Cluster states, algorithms and graphs

TL;DR

This paper explores the use of graph states in one-way quantum computing, analyzing algorithms that manipulate these states via graph transformations, and relating them to stabilizer codes and encoding schemes.

Contribution

It introduces a framework connecting graph algorithms, stabilizer codes, and one-way quantum computation, enabling explicit computation of quantum state manipulations.

Findings

Graph algorithms correspond to Clifford group operations.

Quantum states can be explicitly manipulated via graph transformations.

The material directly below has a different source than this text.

At the ML-HSE06 level, a C substitutional on P (CP) in Ag3Sn2Si3P6 (I-43m) (remark: further charges may be stable) shows a transition level above valence band (0/-1) of 0.03 eV.
According to ML-HSE06, N on O's site in Ag4SiO4 (P42/n) (remark: further charges may be stable) has a transition level above valence band (0/-1) of 1.13 eV.
At the ML-DD-RSH-CAM level, antisite Zn on the S sublattice (ZnS) in ordered Mg0.5Zn0.5S (Pmc21) (remark: further charges may be stable) shows a transition level above valence band (0/-1) of 4.10 eV.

Encoding schemes for graph codes are implemented through these algorithms.

Abstract

The present paper is concerned with the concept of the one-way quantum computer, beyond binary-systems, and its relation to the concept of stabilizer quantum codes. This relation is exploited to analyze a particular class of quantum algorithms, called graph algorithms, which correspond in the binary case to the Clifford group part of a network and which can efficiently be implemented on a one-way quantum computer. These algorithms can ``completely be solved" in the sense that the manipulation of quantum states in each step can be computed explicitly. Graph algorithms are precisely those which implement encoding schemes for graph codes. Starting from a given initial graph, which represents the underlying resource of multipartite entanglement, each step of the algorithm is related to a explicit transformation on the graph.